● **Work instructions**: Decide whether each of these statements agrees with the text on changes in Catholic worship, answering yes or no and quoting the deciding words exactly: (a) Belief in the Real Presence of Christ in the Eucharist rose sharply. (b) Devotional life in parishes dried up. (c) The generations that came after the one that ushered in the changes stayed in large numbers.

Mass started looking less like the worship of God and more like a pep rally. Our churches stopped looking Catholic and were overrun by iconoclasts. We went from churches that exuded Catholic belief visually, to ubiquitous ‘sacred spaces’ that looked more like theaters.
Some places ran with the theater aspect. Worship transformed to entertainment. What I got out of it became much more important than what I put into it.
By ripping out the transcendent heart out of worship, we reduced Mass. It is little wonder that belief in the Real Presence of Christ in the Eucharist plummeted. It is little wonder that priestly vocations plummeted. While the generation that ushered these things love them, the subsequent generations fled in droves.
With worship emptied of the transcendent, Catholic life soon followed. Devotional life in parishes dried up. Parish churches became Mass stations. It has been heartening to see a rise in Eucharistic Adoration.

● **Data provided**:
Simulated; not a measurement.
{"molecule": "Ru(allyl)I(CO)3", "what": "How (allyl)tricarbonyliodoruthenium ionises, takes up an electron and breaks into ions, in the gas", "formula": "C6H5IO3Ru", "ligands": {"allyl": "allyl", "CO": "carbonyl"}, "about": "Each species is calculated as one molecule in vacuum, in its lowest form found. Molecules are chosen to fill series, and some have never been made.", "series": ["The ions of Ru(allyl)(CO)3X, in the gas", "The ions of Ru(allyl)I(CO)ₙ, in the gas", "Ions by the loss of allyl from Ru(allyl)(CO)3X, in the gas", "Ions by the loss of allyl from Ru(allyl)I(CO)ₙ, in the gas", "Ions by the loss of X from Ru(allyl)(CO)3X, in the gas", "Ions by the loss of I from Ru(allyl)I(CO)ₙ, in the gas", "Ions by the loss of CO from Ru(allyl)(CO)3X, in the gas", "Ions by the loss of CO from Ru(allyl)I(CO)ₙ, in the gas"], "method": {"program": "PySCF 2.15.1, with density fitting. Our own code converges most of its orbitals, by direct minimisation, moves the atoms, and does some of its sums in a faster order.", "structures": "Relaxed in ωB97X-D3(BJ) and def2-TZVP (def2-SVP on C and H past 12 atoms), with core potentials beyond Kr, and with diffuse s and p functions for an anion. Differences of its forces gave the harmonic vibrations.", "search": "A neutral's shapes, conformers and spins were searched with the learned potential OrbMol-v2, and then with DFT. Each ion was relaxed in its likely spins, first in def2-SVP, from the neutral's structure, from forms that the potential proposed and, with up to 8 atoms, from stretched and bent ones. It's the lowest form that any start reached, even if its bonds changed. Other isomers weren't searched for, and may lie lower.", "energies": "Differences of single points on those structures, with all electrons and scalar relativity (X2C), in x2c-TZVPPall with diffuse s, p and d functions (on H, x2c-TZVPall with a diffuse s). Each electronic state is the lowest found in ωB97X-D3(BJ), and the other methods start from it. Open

● **Answer below**:
(a) No: "belief in the Real Presence of Christ in the Eucharist plummeted"
(b) Yes: "Devotional life in parishes dried up."
(c) No: "the subsequent generations fled in droves"